Furthermore the TBV blogger had done such an outstanding job of evaluating evidence in a balanced way, keeping the information flow large and clear, and stimulating constructive conversation on Floyd’s case that Ferret/Floyd has sent case documents to TBV to archive and make available to all. In addition to the archive.org site where Mr. TBV has put the documents in the case, the case files are available at FloydLandis.com.

Stephen Dubner at Freakonomics also noted the 21st-century independent media aspects of this decision.

But the real story here isn’t just in Floyd posting the files on his website. The real story is the conversation that’s been going on in the DP forum and at TBV for the past several weeks, and how Floyd is going to use this community to implement a “wisdom of crowds” approach to their defense files. Floyd’s defense is an open-source project, and is likely to be much better because of the cumulative knowledge of the cycling community. And it’s not just cycling knowledge; it’s chromatography, forensic chemistry, law, statistics, etc.

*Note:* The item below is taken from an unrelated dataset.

Relaxed structures from a DFT study of Sb on Si's site at the Frank partial of interstitial type in Si (Fd-3m)

They can include metastable forms and reference structures, such as a clean host or a free molecule. Learned potentials proposed many of the starting structures, and made any amorphous part.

Floyd and “one-mint-julich” put it succinctly in a couple of posts:

[one-mint-julich] “This is definitely one of the waves of the future, actually of the present. It is getting harder and harder for any one person to know anything that a large number of other people, combined, don’t know better.”

[Floyd] “You called it. Will and I have been reading these from the begining and while you guys are opinionated (as am I) we decided that, if given the info, you would be constructive. We’ll call it the Wikipedia defense, and I would have given everything to you sooner but had a very hard time selling the idea to the lawyers.”

The open source, wisdom of crowds, Wikipedia defense. Bravo. The DP forum and TBV are not necessarily Landis supporters; you have a spectrum of folks in the range of being convinced (or not) by the argument. The wisdom of crowds works best when there’s a diversity of opinion and expertise, buttressed by the ready availability of data that is pervasive in the Internet and in these documents. This process wouldn’t necessarily get us closer to the truth if it were at a fan site; you need the potential for true analysis and criticism. You also need a way to diffuse the fan and the dismissive harsh critic. This distributed intelligence is the key to what makes markets work, and hopefully will make this process converge on truth.

4 thoughts on “The Floyd Landis Case: Distributed Knowledge, Transparency, and the Wisdom of Crowds”

  1. Thanks for the flattery, for which you get a link back.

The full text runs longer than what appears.